Reputation: 13
I have many (about 6000) text files with a list of IDs in each (each ID in file on a new row). There could be from 10000 to 10 million IDs in each file.
How to get a set of unique IDs from all these files?
My current code looks like this:
import glob
kk=glob.glob('C://Folder_with_all_txt_files/*')
ID_set=set()
for source in kk:
a=[]
csvReader = csv.reader(open(source, 'rt'))
for row in csvReader:
a.append(row)
for i in xrange(len(a)):
a[i]=a[i][0]
s=set(a)
ID_set=ID_set.union(s)
del a,s
Problems with the current code:
Is there a more efficient way to do this task?

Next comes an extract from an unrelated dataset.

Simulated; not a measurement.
{"formula": "YCl2F", "space_group": "Immm", "property": "Bader charges", "method": {"name": "r²SCAN+rVV10, with Bader's analysis of the density", "program": "our DFT code", "known_error": "In our tests on over 100 crystals, our DFT code's and VASP's mean charges of an element differed by 0.01 e in the median, and by about 0.3 e at most, in perchlorates, where our DFT code's match a calculation with all the electrons."}, "notes": ["A Bader charge is not an oxidation state: in a salt it's usually smaller, and in an alloy it also counts how the atoms share the space.", "Our own script averages the atoms' charges, and gives any maximum of the density on a bond between two like atoms of a non-metal or metalloid to those atoms.", "The remaining notes are on the crystal's structure and ground state.", "The gap of a halide in r²SCAN+rVV10 is typically 25 to 35% too narrow, by our tests."], "caution": "The crystal's structure or ground state is in some doubt; see the notes after the results.", "structure": {"cell": {"a": 3.998, "b": 4.311, "c": 11.305}, "sites": [["Y", "2a", 0, 0, 0], ["Cl", "4j", 0.5, 0, 0.1548], ["F", "2d", 0.5, 0, 0.5]], "relaxed_in": "r²SCAN+rVV10", "starting_structure": "a calculated one from the Alexandria database"}, "values": {"mean_charges_e": {"Y": 2.28, "Cl": -0.74, "F": -0.81}, "mean_basin_volumes_Å3": {"Y": 13.5, "Cl": 33.2, "F": 17.6}}, "ground_state": {"method": "r²SCAN+rVV10", "program": "our DFT code", "energy_above_hull_meV_per_atom": 57, "magnetic_order": "none"}, "notes_on_the_results": {"notes": ["The remaining notes are on the crystal's structure and ground state.", "Another structure of this formula, one built by analogy with a form of TbCl₂F, in space group C2/c, lies 53 meV per atom below the crystal."]}, "run_times": {"this_property": ["Our DFT code, r²SCAN+rVV10 single point with Bader charges (4 atoms, 400 k-points): 9 s on 4 vCPUs (Intel Xeon)."]}}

Also, is it possible to use all CPU cores in this task?
Upvotes: 1
Views: 192
Reputation: 15205
This approach may be a little slower than Raymond's, but it avoids loading each file into memory at once:
import glob
ids = set()
for filename in glob.glob('C://Folder_with_all_txt_files/*'):
with open(filename) as f:
for id_ in f:
ids.add(id_.strip())
Upvotes: 0
Reputation: 226734
Some thoughts:
Perhaps something like this will work for your dataset:
import glob
id_set = set()
for filename in glob.glob('C://Folder_with_all_txt_files/*'):
with open(filename) as f:
ids = f.read().split()
id_set.update(ids)
Upvotes: 1